Ontario, British Columbia, and Alberta displayed the highest five-year retention rates for newcomers who landed in 2016, exceeding 84%, with Ontario leading at 93.1%. Saskatchewan and Manitoba witnessed significant drops in retention rates for those landing between 2012-2016.
New Brunswick reached its highest five-year retention rate in the Atlantic provinces at 56%, and PEI reported an increase, though it still has the lowest retention rate at 30.9%.
Newfoundland and Labrador’s one-year retention rate rose from 55% in 2016 to 66.4% in 2020. While most newcomers settle in larger provinces due to established immigrant communities, rural regions may struggle to maintain a robust labor force.
Retention rates of the PNP immigrants
The results found that PNP immigrants tend to remain in the province or territory where they arrived. Overall, 89% of provincial nominees who landed in 2019 remained in their intended province or territory at the end of the landing year. However, there was a significant variation by province or territory, ranging from 69% to 97%. Of those nominees who were in a province at the end of the landing year, a large proportion (in the mid-80% range) remained there five years later. Again, there was significant variation by province, with results ranging from 39% to 94%.
Overall, long-term retention of provincial nominees was quite high in Ontario, Alberta, and British Columbia, especially when considering both inflows and outflows. Long-term retention rates in Manitoba, Saskatchewan, and Nova Scotia have been intermediate but still relatively high. Prince Edward Island, New Brunswick, and Newfoundland and Labrador had the lowest retention rates.
The retention rates of family-sponsored immigrants and refugees
The five-year provincial and territorial immigrant retention rates varied by admission category. Among immigrants admitted between 2012 and 2016, those sponsored by the family had the highest five-year retention rate, followed by refugees. For the 2016 admission cohort, 91.7% of family-sponsored immigrants and 86.4% of refugees filed taxes in their intended destination province or territory five years after admission.

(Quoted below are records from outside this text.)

Calculated properties

Compound; Symmetry; Case; Method; Remark; Result; experimental value
Bi₂ClO₄Y; P4/mmm; -; r2SCAN+rVV10; -; volume 16.4 Å³ per atom; volume = 16.46 Å³/atom (diffraction)
zirconium trisulphide; P2₁/m; -; r2SCAN+rVV10; -; net magnetic moment 0.00 μB per atom; -
AlNaS₂; P6₃mc; phosphorus replacing sulfur (P_S); r2SCAN+rVV10, against HSE06's band edges; -; "defect's donor level, below the conduction-band bottom 1.55 eV; dopant's acceptor level above the valence-band top 0.84 eV; defect's deepest level, from the nearer band edge 0.71 eV"; -
niobium-doped WS₂ containing 40 mol% MoS₂, with a dopant concentration of 10^20.55 cm⁻³, after growth in 10^−2 bar of hydrogen at 1100 °C and anion share 0.85 followed by annealing at 500 °C; -; -; VASP (PBEsol with hybrid band edges); hydrogen from H2 or its compound with the anion, whichever gives it the lower chemical potential; "log10 of the holes per cm³ 20.55; log10 of the solubility per cm³ 20.53; supersaturation 0.0126 eV"; -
Calculated properties

Na₂NiH₄ [I4/mmm, tetragonal] by r²SCAN -> conduction-band effective mass parallel to the ab plane 0.61 mₑ, m_e*[001] 0.55 mₑ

Computed values

At the GW (G0W0 from r²SCAN) level, ZnPt3O6 in Cmmm, #65 (start: r²SCAN) shows a calculated band gap Eg of 1.18 eV. At the r²SCANh level, Sr8CrSn7O24 in P-1, #2 shows a calculated band gap Eg of 1.98 eV. According to HSE06, LaAuSe in P63/mmc, #194 has a calculated band gap Eg of 0.00 eV. According to HSE06, Sc3RhO6 in R-3, #148 has a calculated band gap Eg of 3.85 eV. At the HSE06 level, ordered GaGe0.5Si0.5Te in R3m, #160 shows a calculated band gap Eg of 1.05 eV. At the HSE06 level, Al5Si18C20PN4 in Pm, #6 shows a calculated band gap Eg of 2.67 eV. At the HSE06 level, In23MoAs8Te24 in Cm, #8 shows a calculated band gap Eg of 0.45 eV. At the HSE06 level, Ca10As2S7 in P21/c, #14 shows a calculated band gap Eg of 1.86 eV. According to GW (G0W0 from r²SCAN), LuTe2 in C2/m, #12 (start: r²SCAN) has a calculated band gap Eg of 1.06 eV. According to HSE06, ScAl7N8 in Cm has a calculated band gap Eg of 5.35 eV. According to HSE06, Ca3Mn2(CN2)5 in C2/m, #12 has a calculated band gap Eg of 4.14 eV. According to r2SCAN, Ni5Zn3B2 in P4/mbm, #127 has a calculated band gap Eg of 0.00 eV. According to HSE06, PbCe2ThGe4O16 in C222, #21 has a calculated band gap Eg of 3.17 eV. According to HSE06, CsYTa2O7 in Pmc21, #26 has a calculated band gap Eg of 4.89 eV. At the HSE06 level, NaSr3Be3(BO3)3F4 in R3m shows a calculated band gap Eg of 6.77 eV. At the G0W0 with spin-orbit coupling level, ordered Ge0.5Si0.5O2 in P3121, #152 shows a calculated band gap Eg of 8.20 eV. At the HSE06 level, CuTiS2 in R3m shows a calculated band gap Eg of 0.34 eV. According to r2SCAN, Sc2Hf2ZrGe3 in Cmcm, #63 has a calculated band gap Eg of 0.00 eV. According to HSE06, CsBiO2 in C2/c has a calculated band gap Eg of 3.39 eV. At the r2SCAN level, Mg2S2Cl3 in C2, #5 shows a calculated band gap Eg of 2.37 eV. At the HSE06 level, NaBiTeS in P4/nmm, #129 shows a calculated band gap Eg of 1.09 eV. In experiments on Bi2O3 (phase not stated), the band gap is 2.8 eV (300 K, direct). At the r2SCAN level, Bi2O3 in I213, #199 shows a calculated band gap Eg of 2.58 eV. In the lab, Y2O3 (cubic, Ia-3) shows a band gap of 5.6 eV. At the HSE06 level, A-type Y2O3 in P-3m1 shows a calculated band gap Eg of 5.75 eV. At the r²SCAN+rVV10 level, NiAs-type VP in P63/mmc, #194 shows a calculated band gap Eg of 0.00 eV. According to HSE06, Li2BaO2 in P4/mbm, #127 has a calculated band gap Eg of 3.82 eV. At the r²SCAN+rVV10 level, K2AlICl4 in Pbcm, #57 shows a calculated band gap Eg of 3.75 eV. According to r2SCAN, Rb4Sc14Se14S7 in R3 has a calculated band gap Eg of 0.00 eV. At the r2SCAN level, Ta5V16S40 in Pm, #6 shows a calculated band gap Eg of 0.13 eV. At the DD-r²SCANH with spin-orbit coupling level, ordered Mg0.5Hg0.5SnP2 in I-4, #82 shows a calculated band gap Eg of 1.40 eV. According to r2SCAN, Mg4In2N in I41/amd, #141 has a calculated band gap Eg of 0.00 eV. According to r2SCAN, Sc2RuPt in Fm-3m, #225 has a calculated band gap Eg of 0.00 eV. At the r²SCAN+rVV10 level, Sm3AlO6 in R-3 (remark: 4f levels left out) shows a calculated band gap Eg of 4.67 eV.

Skilled immigrants’ five-year retention rate dropped by 5.8 percentage points, from 83.5% in 2012 to 77.7% in 2016. Meanwhile, economic immigrants admitted through the PNP had a substantially lower five-year retention rate (-8.1 percentage points), passing from 79.6% for provincial and territorial nominees admitted in 2012 to 71.5% for their counterparts admitted in 2016.
In contrast, economic immigrants admitted as caregivers or through the Canadian Experience Class (CEC) maintained high five-year retention rates across all observed admission cohorts. 94.9% of immigrants admitted as caregivers in 2016 continued to file taxes in their intended destination province or territory five years later, in contrast to 88.1% of CEC immigrants.